I haven't yet managed to find ANY other work of historical fiction based upon the story of King Cædwalla of Wessex and Sussex. This really is a shame as the bare bones of the story as we know it from sources such as Bede and the Anglo-Saxon Chronicle are intriguing to say the least.

The story concentrates around two other characters, Ædric and Wulfstan, who are the teenage sons of the Earldorman Ælfhere from the Wihtea (the Isle of Wight). Cædwalla and St Wilfrid appear as other characters who these two protagonists interact with rather than as the central characters.

The style of writing seems very strange in contrast to the modern historical fiction novel.

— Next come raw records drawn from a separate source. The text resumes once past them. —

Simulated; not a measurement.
{"formula": "SrZnOS", "space_group": "Pca2_1", "property": "band gap", "method": {"name": "HSE06, without phonons or spin–orbit coupling, but for the values that name the coupling", "program": "dft", "known_error": "In our tests on 150 semiconductors to which it gave 1 to 4 eV, HSE06 missed the measured gap by 0.3 eV on average, and was up to about 1 eV too narrow in ionic ones."}, "structure": {"cell": {"a": 6.036, "b": 8.904, "c": 5.818}, "sites": [["Sr", "4a", 0.0027, 0.179, 0], ["Zn", "4a", 0.0966, 0.5731, 0.0677], ["O", "4a", 0.1089, 0.5619, 0.4135], ["S", "4a", 0.0013, 0.1667, 0.5012]], "relaxed_in": "r²SCAN", "starting_structure": "a calculated one from the Open Quantum Materials Database"}, "values": {"band_gap_eV": 3.5, "gap_type": "direct", "valence_top_at": "Γ", "conduction_bottom_at": "Γ", "least_direct_gap_eV": 3.5, "band_gap_with_spin_orbit_eV": 3.49}, "ground_state": {"method": "r²SCAN", "program": "dft", "energy_above_hull_meV_per_atom": 35, "band_gap_eV": 2.63, "magnetic_order": "none"}, "notes_on_the_results": {"notes": ["The gap with spin–orbit coupling is HSE06's, less the 0.01 eV that the coupling takes from the gap in r²SCAN on this structure.", "The remaining notes are on the crystal's structure and ground state.", "The crystal lies 35 meV per atom above another structure of this formula, one from OQMD in space group P6_3mc."]}, "run_times": {"this_property": ["HSE06 single point (16 atoms, 32 k-points): 18 s on 16 vCPUs (AMD EPYC).", "r²SCAN+SOC single point with band energies (16 atoms, 36 k-points, with a search for the band edges over many further k-points): 49 s on 16 vCPUs (AMD EPYC).", "Together these used 18 vCPU-minutes.", "Of these, the runs added for a study of the band edges with spin–orbit coupling (methods run: r²SCAN+SOC) used 13 vCPU-minutes.", "A calculation may also rest on runs that weren't added for it."]}}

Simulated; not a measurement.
{"formula": "CaMnPdGe2", "space_group": "I-4m2", "property": "magnetic ground state among collinear orders", "method": {"name": "r²SCAN", "program": "dft", "known_error": "On metals of V to Ni other than oxides and halides in our tests, it told rightly whether a magnet has a net moment or is an antiferromagnet in 82 of 96, made strong magnets' net moments 14% too large on average, and gave moments to 13 of 22 that have no magnetic order. Its competing phases and elements may have used any of our builds. Put on one zero, their energies agreed within 0.13 meV per atom in nine of ten, but about one magnetic run in fifty ended in another state."}, "notes": ["The moments are spins alone, and a site's is that within a sphere whose radius is about 0.4 of its atom's shortest bond.", "Plain r²SCAN's moments in the antiferromagnetic metals that we tested were about right where the measured ones are large, but 1 to 2 μB too high where those are about 2 μB or less. Plain r²SCAN also gives moments, small or large, to many metals that have no magnetic order."], "caution": "Some of these results are doubtful; see the notes after them.", "structure": {"cell": {"a": 4.137, "c": 10.854}, "sites": [["Ca", "2a", 0, 0, 0], ["Mn", "2c", 0, 0.5, 0.25], ["Pd", "2d", 0, 0.5, 0.75], ["Ge", "4e", 0, 0, 0.3855]], "relaxed_in": "r²SCAN", "starting_structure": "a calculated one from the Alexandria database"}, "values": {"magnetic_order": "antiferromagnetic", "kind_of_order_is_decided_in_this_method": true, "net_moment_μB_per_formula_unit": 0.0, "site_moments_μB": {"Mn": [3.73, -3.73], "Ge": [0.09, -0.09, 0.0]}, "list_of_orders": [{"order": "the ground state's order (spins opposed in half of the Mn–Mn pairs at 4.19 Å and half at 6.11 Å)", "energy_meV_per_magnetic_atom": -44}, {"order": "parallel spins", "energy_meV_per_magnetic_atom": 0}, {"order": "spins opposed in none of the Mn–Mn pairs at 4.19 Å and all at 6.11 Å", "energy_meV_per_magnetic_atom": 6.3}, {"order": "spins opposed in all of the Mn–Mn pairs at 4.19 Å and half at 6.11 Å", "energy_meV_per_magnetic_atom": 91}]}, "ground_state": {"method": "r²SCAN", "program": "dft", "energy_above_hull_meV_per_atom": 0}, "notes_on_the_results": {"notes": ["By their coarse meshes of k-points, the list's energies can be several meV off.", "Spins are opposed in half of the Mn–Mn pairs at 4.14 Å and in all at 5.85 Å. The spins form alternating (101) layers, 3.9 Å apart.", "This is the lowest state found from four collinear starts. The list's distances and energies, per Mn, are from rougher runs with fewer k-points, on the structure relaxed from parallel spins. With the two compared states relaxed and with the full k-points, this state lies 63 meV per Mn below parallel spins.", "In its magnetic order, a distortion strains the crystal by up to 0.4%, which is averaged out in the structure that is given."]}}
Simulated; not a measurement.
{"formula": "Y4Pd2Ga5", "space_group": "P2/m", "property": "electric field gradients and quadrupole couplings", "method": {"name": "r²SCAN", "program": "our DFT code", "known_error": "In our tests on 74 crystals, 83 quadrupole couplings of various elements lay typically 10% from the measured ones, and within 25% four times in five, though small ones can be far off."}, "notes": ["The gradients are for atoms at rest. Vzz is the tensor's principal value of largest size. A coupling is the size of eQVzz/h, for the isotope's tabulated quadrupole moment Q (Stone, IAEA, INDC(NDS)-0833, 2021). A site's number counts its element's sites in the structure's order.", "The gradient at Pd is what is left of large parts that cancel. In our repeats of gradients over 0.3 × 10²¹ V/m² that passed our other checks, our DFT code's and VASP's sizes differed by over a quarter at 3 of 36 sites of Pd and 12 of 55 of Pt."], "caution": "Some of these results are doubtful; see the notes after them.", "structure": {"cell": {"a": 7.098, "b": 3.584, "c": 9.186, "beta": 94.41}, "sites": [["Y", "2m", 0.2452, 0, 0.5615], ["Y", "2m", 0.3216, 0, 0.1234], ["Pd", "2n", 0.4293, 0.5, 0.3564], ["Ga", "1b", 0, 0.5, 0], ["Ga", "2n", 0.0529, 0.5, 0.2991], ["Ga", "2n", 0.3067, 0.5, 0.8407]], "relaxed_in": "r²SCAN", "starting_structure": "a guess, made by putting other elements into a known structure and scaling its cell"}, "values": {"sites": {"Y1": {"Vzz_1e21_V_per_m2": 2.01, "asymmetry": 0.29}, "Y2": {"Vzz_1e21_V_per_m2": 2.9, "asymmetry": 0.07}, "Pd": {"Vzz_1e21_V_per_m2": 14.8, "asymmetry": 0.18, "isotope": "105Pd", "quadrupole_coupling_size_MHz": 236, "highest_NQR_line_MHz": 70.3}, "Ga1": {"Vzz_1e21_V_per_m2": -8.08, "asymmetry": 0.39, "Vzz_axis": "at 64° to its shortest bond (to Ga)", "isotope": "69Ga", "quadrupole_coupling_size_MHz": 33.4, "highest_NQR_line_MHz": 17.1}, "Ga2": {"Vzz_1e21_V_per_m2": -7.43, "asymmetry": 0.48, "Vzz_axis": "at 24° to its shortest bond (to Pd)", "isotope": "69Ga", "quadrupole_coupling_size_MHz": 30.7, "highest_NQR_line_MHz": 15.9}, "Ga3": {"Vzz_1e21_V_per_m2": -5.68, "asymmetry": 0.63, "Vzz_axis": "along c", "isotope": "69Ga", "quadrupole_coupling_size_MHz": 23.5, "highest_NQR_line_MHz": 12.5}}}, "ground_state": {"method": "r²SCAN", "program": "our DFT code", "energy_above_hull_meV_per_atom": 157, "magnetic_order": "none"}, "notes_on_the_results": {"notes": ["By Löwdin's projections, Ga1's p orbital along the axis of Vzz holds 0.85 electrons, and the two across it 0.66 each on average; Ga2's p orbital along the axis of Vzz holds 0.88 electrons, and the two across it 0.71 each on average; Ga3's p orbital along the axis of Vzz holds 0.86 electrons, and the two across it 0.72 each on average. These counts move charge from anions to cations, so they compare only between sites with like neighbours, and to about 0.03 electron. In our tests an imbalance of under 0.2 electron followed the gradient poorly.", "At Y1, Y2 and Pd, a coarser mesh of k-points may change the gradient by up to a quarter, or by 0.04 × 10²¹ V/m² where it is small."]}, "run_times": {"this_property": ["Our DFT code, r²SCAN single point with electric field gradients, 2 runs (11 atoms): 15 s (378 k-points) and 21 s (792 k-points) on 16 vCPUs.", "Our DFT code, r²SCAN single point (11 atoms, 378 k-points): 20 s on 16 vCPUs (AMD EPYC).", "Together these used 15 vCPU-minutes."]}}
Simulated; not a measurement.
{"formula": "MgGeP2", "space_group": "I-42d", "property": "point defect", "of": {"defect": "C on P's site"}, "method": {"name": "HSE06 supercell at one k-point, with the atoms held where r²SCAN left them after a search in PBEsol, and corrected for its size", "program": "VASP 6.6.1, with our DFT code for the band gap and the permittivities, and pydefect 0.10.1 for the correction", "known_error": "Only two deep acceptors' levels were checked, which were 0.06 and 0.13 eV deeper than measured."}, "notes": ["Charges from +3 to −1 were calculated, in a supercell of 48 atoms whose images lie 10.5 Å apart. There, at one mean-value k-point, away from Γ, VASP relaxed 16 defect structures with PBEsol, and then, with r²SCAN, the best at each charge that the defect held. A relaxation stops, often at its first step in the second functional, once it is predicted to gain under 4 meV more in the first or 8 meV in the second, and that gain is counted. One that runs out of steps may have up to 50 meV left. The size correction (after Kumagai and Oba) uses a static permittivity of 10.4 to 11.0 by axis.", "Only the nearest neighbours are listed, so longer bonds may be left out.", "The remaining notes are on the crystal's structure and ground state.", "The gap in r²SCAN is typically 20 to 30% too narrow, by our tests."], "values": {"host_band_gap_eV": 2.11, "stable_charges": [0, -1], "transition_levels": [{"charges": "0/-1", "above_valence_band_eV": 0.31, "below_conduction_band_eV": 1.8}]}, "structure": {"cell": {"a": 5.765, "c": 10.616}, "sites": [["Mg", "4a", 0, 0, 0], ["Ge", "4b", 0, 0, 0.5], ["P", "8d", 0.2804, 0.25, 0.125]], "relaxed_in": "r²SCAN", "starting_structure": "a calculated one from the Materials Project"}, "ground_state": {"method": "r²SCAN", "program": "our DFT code", "energy_above_hull_meV_per_atom": 4, "magnetic_order": "none"}, "notes_on_the_results": {"notes": ["VASP then ran HSE06 on three of the defect's structures and on the perfect cell, with the atoms held. Those are the states that were stable in r²SCAN or might become so, and the hybrid hasn't tested any other charge. The valence-band top is the perfect cell's highest level, moved by r²SCAN's step from its k-point to the true top, and the gap of 2.1 eV is HSE06's by our DFT code.", "As the Fermi level rises through the gap, the defect's charge goes from 0 to −1. (0/−1) lies 0.31 eV above the valence-band top and 1.80 eV below the conduction-band bottom. No positive state was found to be stable in the gap.", "Counting from the valence-band top, the study from r²SCAN's energies, in the same gap, has (0/−1) at 0.36 eV.", "At a charge of −1, it has 2 Ge at 1.96 Å and 2 Mg at 2.21 Å, where P had 2 Ge at 2.33 Å and 2 Mg at 2.54 Å. At a charge of 0, with one unpaired electron and 61% of the atoms' spin on one C, it has 2 Ge at 2.02 Å and 2 Mg at 2.31 to 2.35 Å, where P had 2 Ge at 2.33 Å and 2 Mg at 2.54 Å."]}, "run_times": {"this_property": ["Our DFT code, r²SCAN single point (8 atoms, 75 k-points): 6 s on 4 vCPUs (AMD EPYC).", "Our DFT code, HSE06 single point with band energies (8 atoms, 75 k-points, bands at 2 k-points): 31 s on 16 vCPUs (AMD EPYC).", "Our DFT code, r²SCAN single point with band energies (8 atoms, 5×5×5 k-mesh, bands at 4 k-points): 6 s on 4 vCPUs (AMD EPYC).", "Our DFT code, r²SCAN DFPT Γ-point phonons, permittivity and Born charges with their ground state (8 atoms, 5×5×5 k-mesh, further k-points of its own for the field's response): 55 s on 4 vCPUs (AMD EPYC 9R45).", "pydefect, finite-size charge corrections, 23 runs: 2 to 3 s each on 4 vCPUs, summing to 54 s.", "Its runs, timed or not, include those on the perfect crystal, and the semilocal search for the defect's structures."]}}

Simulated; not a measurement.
{"formula": "Ti8Se3", "space_group": "C2/m", "property": "Bader charges", "method": {"name": "r²SCAN, with Bader's analysis of the density", "program": "our DFT code", "known_error": "In our tests on over 100 crystals, our DFT code's and VASP's mean charges of an element differed by 0.01 e in the median, and by about 0.3 e at most, in perchlorates, where our DFT code's match a calculation with all the electrons."}, "notes": ["Sites are numbered by element in the order of the structure's list, and are given only where an element's atoms differ by 0.05 e or more.", "A Bader charge is not an oxidation state: in a salt it's usually smaller, and in an alloy it also counts how the atoms share the space.", "Our own script averages the atoms' charges, and gives any maximum of the density on a bond between two like atoms of a non-metal or metalloid to those atoms.", "Electrons between the atoms, as in an electride, count as an atom's unless the density has a maximum there.", "The remaining notes are on the crystal's structure and ground state.", "r²SCAN can give a metal moments that are too large, or that the real one lacks, and can choose the wrong order."], "caution": "The crystal's structure or ground state is in some doubt; see the notes after the results.", "structure": {"cell": {"a": 25.517, "b": 3.438, "c": 19.644, "beta": 122.16}, "sites": [["Ti", "4i", 0.0096, 0, 0.4166], ["Ti", "4i", 0.0122, 0, 0.9252], ["Ti", "4i", 0.0622, 0, 0.7871], ["Ti", "4i", 0.1508, 0, 0.6946], ["Ti", "4i", 0.1659, 0, 0.3471], ["Ti", "4i", 0.202, 0, 0.9637], ["Ti", "4i", 0.2379, 0, 0.5427], ["Ti", "4i", 0.2756, 0, 0.8953], ["Ti", "4i", 0.2911, 0, 0.3712], ["Ti", "4i", 0.3024, 0, 0.7449], ["Ti", "4i", 0.3312, 0, 0.1598], ["Ti", "4i", 0.3732, 0, 0.5674], ["Ti", "4i", 0.4036, 0, 0.0858], ["Ti", "4i", 0.4251, 0, 0.9325], ["Ti", "4i", 0.4344, 0, 0.4465], ["Ti", "4i", 0.4543, 0, 0.783], ["Se", "4i", 0.0541, 0, 0.3241], ["Se", "4i", 0.1076, 0, 0.1844], ["Se", "4i", 0.1304, 0, 0.5352], ["Se", "4i", 0.1332, 0, 0.0311], ["Se", "4i", 0.2583, 0, 0.2204], ["Se", "4i", 0.4289, 0, 0.3091]], "relaxed_in": "r²SCAN", "starting_structure": "a measured one from the Crystallography Open Database"}, "values": {"mean_charges_e": {"Ti": 0.6, "Se": -1.6}, "charges_of_unlike_sites_e": {"Ti1": 0.8, "Ti2": 0.59, "Ti3": 0.7, "Ti4": 0.99, "Ti5": 0.43, "Ti6": 0.31, "Ti7": 0.45, "Ti8": 0.62, "Ti9": 0.5, "Ti10": 0.71, "Ti11": 0.46, "Ti12": 0.76, "Ti13": 0.19, "Ti14": 0.71, "Ti15": 0.57, "Ti16": 0.85, "Se1": -1.5, "Se2": -1.63, "Se3": -1.75, "Se4": -1.59, "Se5": -1.6, "Se6": -1.56}, "mean_basin_volumes_Å3": {"Ti": 14.4, "Se": 22.5}}, "ground_state": {"method": "r²SCAN", "program": "our DFT code", "energy_above_hull_meV_per_atom": 0, "magnetic_order": "antiferromagnetic"}, "notes_on_the_results": {"notes": ["The remaining notes are on the crystal's structure and ground state.", "In its magnetic order, a distortion shifts atoms by up to 0.01 Å, which is averaged out in the structure that is given."]}, "run_times": {"this_property": ["Our DFT code, r²SCAN single point with Bader charges (88 atoms, 72 k-points, spin-polarised): 64 min on 32 vCPUs (AMD EPYC)."]}}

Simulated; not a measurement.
{"formula": "Ba2Zn(BO3)2", "space_group": "C2/m", "property": "Bader charges", "method": {"name": "r²SCAN, with Bader's analysis of the density", "program": "our DFT code", "known_error": "In our tests on over 100 crystals, our DFT code's and VASP's mean charges of an element differed by 0.01 e in the median, and by about 0.3 e at most, in perchlorates, where our DFT code's match a calculation with all the electrons."}, "notes": ["A Bader charge is not an oxidation state: in a salt it's usually smaller, and in an alloy it also counts how the atoms share the space.", "Our own script averages the atoms' charges, and gives any maximum of the density on a bond between two like atoms of a non-metal or metalloid to those atoms.", "The remaining notes are on the crystal's structure and ground state.", "The gap in r²SCAN is typically 20 to 30% too narrow, by our tests."], "caution": "The crystal's structure or ground state is in some doubt; see the notes after the results.", "values": {"mean_charges_e": {"Ba": 1.61, "Zn": 1.42, "B": 2.38, "O": -1.57}, "mean_basin_volumes_Å3": {"Ba": 21.7, "Zn": 9.1, "B": 1.6, "O": 13.9}}, "structure": {"cell": {"a": 9.507, "b": 5.258, "c": 6.246, "beta": 117.12}, "sites": [["Ba", "4i", 0.2132, 0, 0.6782], ["Zn", "2a", 0, 0, 0], ["B", "4i", 0.4292, 0, 0.2275], ["O", "4i", 0.2743, 0, 0.1883], ["O", "8j", 0.0084, 0.2721, 0.247]], "relaxed_in": "r²SCAN", "starting_structure": "a calculated one from the Alexandria database"}, "ground_state": {"method": "r²SCAN", "program": "our DFT code", "energy_above_hull_meV_per_atom": 19, "magnetic_order": "none"}, "notes_on_the_results": {"notes": ["The remaining notes are on the crystal's structure and ground state.", "The crystal lies 19 meV per atom above another structure of this formula, in space group Pca2_1."]}, "run_times": {"this_property": ["Our DFT code, r²SCAN single point with Bader charges (11 atoms, 288 k-points): 22 s on 4 vCPUs (AMD EPYC)."]}}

The narrative is naturally written in a very Victorian style of writing, but it openly discusses the unfolding story in relation to how life was different to what was the norm in Victorian England. The dialogue is stranger still as the characters are speaking in what could only be called "ye olde Englishe" as if they were from the time of Shakespeare rather than the 7th century!

Perhaps because of the intended audience when the book was written, the characters are quite two dimensional and the dialogue as such seems forced. The narrative reveals the way that Victorians saw the Anglo-Saxons as savage barbarians and the period between the end of the Roman occupation and 1066 as a "Dark Age". Today very few authors would be so careless as to dismiss the rich culture of the Anglo-Saxon world in such a way, but here the Saxons are portrayed as primitives who needed to be taught how to farm and fish let alone read and write! Th e author also goes off on long rambling passages of narrative and dialogue which pontificate about the glories of christianity rather than the traditional pagan religions still common in Sussex, Hampshire and the Isle of Wight in the 7th century. This all seems a bit preachy to me and I didn't like this at all. Particularly I found the repeated suggestion at the end of the book that the people of the Isle of Wight were peacefully converted to Christianity and were glad of it to be disturbing in the extreme. The reality was that the people were forced to convert at the blade of the sword.

Despite all of this, I did still enjoy the book. It's a good story and it moves along at a good pace. Hopefully a 21st century writer will soon pick up the story of Cædwalla and give us a more modern interpretation of his fascinating life.